Additionally, faith-confirming events such as visions and miracles are reported within all faiths with regularity. A single deity associated with a single exclusive existing faith or sect would either have to have caused adherents to other faiths to have visionary or miraculous experiences which lead them to continue to reject the true faith, or at least allowed some other agency to cause these same effects.
The problem does not arise in some theological models. In Deism, it is believed that there is a God, but presumed that there are no divinely caused revelations or miracles at all, leaving reports of such to have natural explanations. In some forms of Pantheism (where God is the Universe) and in Pandeism (where God has become the Universe), the appearance of many inconsistent divine revelations or miracles might simply result unintentionally from the divine nature of the Universe itself.
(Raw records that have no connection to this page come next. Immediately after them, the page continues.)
Task: estimate the HLE16 result for W substituting for Re in RbReO4 in I41/a (1 in 8).
Answer: net spin magnetization integrated over the cell 1.019 Bohr magnetons and largest local spin magnetic moment μ_spin 0.310 Bohr magnetons

Task: estimate the PBEsol result for As incorporated on the Mg sublattice (As_Mg) in antifluorite Mg2Ge (1 in 32) (remark: doubtful).
Answer: net spin magnetization integrated over the cell 0.205 Bohr magnetons and largest local spin magnetic moment μ_spin 0.033 Bohr magnetons

Task: estimate the SCAN+rVV10 result for Pb incorporated on the Al sublattice (Pb_Al) in LiZn2AlO4 in I-42m (1 in 5).
Answer: net spin magnetization integrated over the cell 1 Bohr magnetons and largest local spin magnetic moment μ_spin 0.159 Bohr magnetons

Q: What does r2SCAN give for Se substituting for I in CsCaI3 in R-3c (1 in 18)?
A: The net spin magnetization integrated over the cell is 1 Bohr magnetons and the largest local spin magnetic moment μ_spin is 0.671 Bohr magnetons.

Task: estimate the HSE06 result for C incorporated on the N sublattice (C_N) (site 2 of 4) in In2NP in P3m1 (1 in 12) (remark: doubtful).
Answer: net spin magnetization integrated over the cell 0.500 Bohr magnetons and largest local spin magnetic moment μ_spin 0.125 Bohr magnetons

Q: What does r²SCAN+rVV10 give for Cr incorporated on the vanadium sublattice (Cr_V) (site 3 of 3) in V3SnO8 in P1 (1 in 9)?
A: The net spin magnetization integrated over the cell is 10 Bohr magnetons and the largest local spin magnetic moment μ_spin is 2.500 Bohr magnetons.

Task: estimate the optB88-vdW result for a neutral Rb vacancy (V_Rb) (16-fold site) in Rb2NiAs2 in Cmcm (30-atom cell).
Answer: net spin magnetization integrated over the cell 1 Bohr magnetons and largest local spin magnetic moment μ_spin 0.229 Bohr magnetons

Q: What does r²SCAN+D3(BJ)-ATM give for a neutral interstitial Cu atom (Cu_i) in BaInVF6 in P3m1 (27-atom cell)?
A: The net spin magnetization integrated over the cell is 7 Bohr magnetons and the largest local spin magnetic moment μ_spin is 1.893 Bohr magnetons.

Q: What does MGGAC give for a neutral O interstitial in AcGaF6 in R-3m (24-atom cell)?
A: The net spin magnetization integrated over the cell is 2 Bohr magnetons and the largest local spin magnetic moment μ_spin is 1.428 Bohr magnetons.

Task: estimate the PBEsol result for Ag incorporated on the Ca sublattice (Ag_Ca) in CaO (1 in 27).
Answer: net spin magnetization integrated over the cell 1 Bohr magnetons and largest local spin magnetic moment μ_spin 0.325 Bohr magnetons

Task: estimate the r2SCAN result for Y incorporated on the Bi sublattice (Y_Bi) in rhombohedral BiFeO3 (1 in 8).
Answer: net spin magnetization integrated over the cell 0.000 Bohr magnetons and largest local spin magnetic moment μ_spin 3.904 Bohr magnetons

Task: estimate the r2SCAN result for Gd substituting for Sc in delafossite ScCuO2 in R-3m (1 in 7).
Answer: net spin magnetization integrated over the cell 7 Bohr magnetons and largest local spin magnetic moment μ_spin 6.898 Bohr magnetons

Q: What does optB88-vdW give for Te substituting for V in scheelite-type ScVO4 in I41/a (1 in 4)?
A: The net spin magnetization integrated over the cell is 1 Bohr magnetons and the largest local spin magnetic moment μ_spin is 0.410 Bohr magnetons.

Q: What does r²SCAN+D3(BJ)-ATM give for a neutral Zn vacancy (site 2 of 2) in Mg2Zn2STe3 in Pm (32-atom cell) (remark: doubtful: the moment doesn't fit the electron count, so bands are partly filled on this k-mesh)?
A: The net spin magnetization integrated over the cell is 1.25 Bohr magnetons and the largest local spin magnetic moment μ_spin is 0.205 Bohr magnetons.

Q: What does WC give for F incorporated on the O sublattice (F_O) (site 1 of 4) in MgHfTi2O7 in C2 (1 in 21)?
A: The net spin magnetization integrated over the cell is 1 Bohr magnetons and the largest local spin magnetic moment μ_spin is 0.634 Bohr magnetons.

Q: What does TASK give for As incorporated on the S sublattice (As_S) (next to 2 Au) in LaAuS2 in Pc (1 in 16)?
A: The net spin magnetization integrated over the cell is 0.999 Bohr magnetons.

Task: estimate the HSE06 result for Ga incorporated on the Cu sublattice (Ga_Cu) in chalcopyrite CuInTe2 (1 in 8) (remark: doubtful).
Answer: net spin magnetization integrated over the cell 0.000 Bohr magnetons

Q: What does LDA give for Se incorporated on the O sublattice (Se_O) in Cs2IrOCl5 in Cmcm (1 in 4)?
A: The net spin magnetization integrated over the cell is 6 Bohr magnetons and the largest local spin magnetic moment μ_spin is 0.906 Bohr magnetons.

Q: What does r2SCAN give for Na incorporated on the Rb sublattice (Na_Rb) in RbEuAsS3 in P21/c (1 in 4)?
A: The net spin magnetization integrated over the cell is 28 Bohr magnetons and the largest local spin magnetic moment μ_spin is 6.528 Bohr magnetons.

Task: estimate the r2SCAN result for a neutral P-on-Cd antisite defect (P_Cd) in BaCdP2O7 in P-1 (44-atom cell).
Answer: net spin magnetization integrated over the cell 1 Bohr magnetons and largest local spin magnetic moment μ_spin 0.264 Bohr magnetons

Q: What does r2SCAN give for Pd incorporated on the Cu sublattice (Pd_Cu) in chalcopyrite CuBSe2 (25% Pd)?
A: The net spin magnetization integrated over the cell is 0.969 Bohr magnetons and the largest local spin magnetic moment μ_spin is 0.417 Bohr magnetons.

Q: What does HLE16 give for a neutral interstitial Li atom (Li_i) in FePO4 in P-1 (36-atom cell) (remark: doubtful)?
A: The net spin magnetization integrated over the cell is 0.139 Bohr magnetons and the largest local spin magnetic moment μ_spin is 4.016 Bohr magnetons.

Q: What does r2SCAN give for F incorporated on the O sublattice (F_O) (5-fold site) in RbLiCrO4 in P31c (12.5% F)?
A: The net spin magnetization integrated over the cell is 1 Bohr magnetons and the largest local spin magnetic moment μ_spin is 0.839 Bohr magnetons.

Task: estimate the r²SCAN+rVV10 result for a neutral Mg vacancy (V_Mg) in LiMgFeO3 in C2 (36-atom cell).
Answer: net spin magnetization integrated over the cell 2 Bohr magnetons and largest local spin magnetic moment μ_spin 3.985 Bohr magnetons

Task: estimate the r2SCAN result for W incorporated on the Cu sublattice (W_Cu) in chalcostibite CuSbS2 (1 in 8).
Answer: net spin magnetization integrated over the cell 1 Bohr magnetons and largest local spin magnetic moment μ_spin 0.477 Bohr magnetons

Q: What does LDA give for W substituting for Re in K4Re2OCl10 in Fmmm (1 in 4) (remark: not the ground state; doubtful: the moment doesn't fit the electron count, so bands are partly filled on this k-mesh)?
A: The net spin magnetization integrated over the cell is 4.527 Bohr magnetons and the largest local spin magnetic moment μ_spin is 1.463 Bohr magnetons.

Q: What does LDA+U give for a neutral V vacancy in VAl4O7 in Cmcm (48-atom cell)?
A: The net spin magnetization integrated over the cell is 7 Bohr magnetons and the largest local spin magnetic moment μ_spin is 2.333 Bohr magnetons.

Q: What does HSE06 give for Nb substituting for Mo in CeMo6S8 in R-3 (1 in 12) (remark: doubtful: the moment doesn't fit the electron count, so bands are partly filled on this k-mesh)?
A: The net spin magnetization integrated over the cell is 1.5 Bohr magnetons and the largest local spin magnetic moment μ_spin is 0.975 Bohr magnetons.

Q: What does PBEsol give for a neutral O interstitial in CsRb2IrO4 in I-4m2 (32-atom cell)?
A: The net spin magnetization integrated over the cell is 8 Bohr magnetons and the largest local spin magnetic moment μ_spin is 0.743 Bohr magnetons.

Q: What does r2SCAN give for V substituting for Ag in chalcopyrite AgAlSe2 in I-42d (25% V)?
A: The net spin magnetization integrated over the cell is 3.958 Bohr magnetons and the largest local spin magnetic moment μ_spin is 3.011 Bohr magnetons.

Q: What does PBEsol give for Ru substituting for Nb in monoclinic AlNbO4 in C2/m (1 in 6)?
A: The net spin magnetization integrated over the cell is 3 Bohr magnetons and the largest local spin magnetic moment μ_spin is 1.420 Bohr magnetons.

Q: What does PBEsol give for Ge substituting for Nb in TlNbOF4 in C2 (1 in 4)?
A: The net spin magnetization integrated over the cell is 1 Bohr magnetons and the largest local spin magnetic moment μ_spin is 0.775 Bohr magnetons.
Simulation summary

* InGaZnO$_{4}$ in the amorphous phase, O vacancy (charge +1; the missing O was bonded to 2 In and 1 Zn; nearest metals In at 1.9 Å, In at 1.9 Å, Zn at 2.9 Å, Zn at 3.4 Å and Ga at 3.6 Å): HSE06 on r2SCAN geometries (remark: not checked against measurements; a learned potential made the glass; this form is never the stable one in HSE06) root-mean-square width of the entire electron spin resonance spectrum arising from indium, gallium and hydrogen hyperfine interactions 274.2 mT, standard deviation of the complete electron paramagnetic resonance line shape from hyperfine coupling to all indium, gallium and hydrogen nuclei but the single largest contributor 123.8 mT, spin delocalization (participation ratio, fraction of the ~170-atom cell) 0.042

The concept of mutual exclusivity of different religions itself (as opposed to religious pluralism) is primarily associated with Abrahamic faiths; pagan religions, historically the most common forms of worship, were typically polytheistic and compatible with each other. The roots of the mutual exclusivity may be seen in the Torah, where Jews are ordered to worship the God of Israel to the exclusion of all others; however, even the Torah does not instruct its followers to deny the ''existence'' of other gods,〔"I am the thy God...thou shalt have no ''strange gods'' before me..." (Deuteronomy 5:6; emphasis added).〕 in a stance that is now called henotheism. Later theological developments within Judaism led it to adopt the strictly monotheistic stance, where its god was declared the only one true deity in existence, and this position was inherited by Christianity and Islam.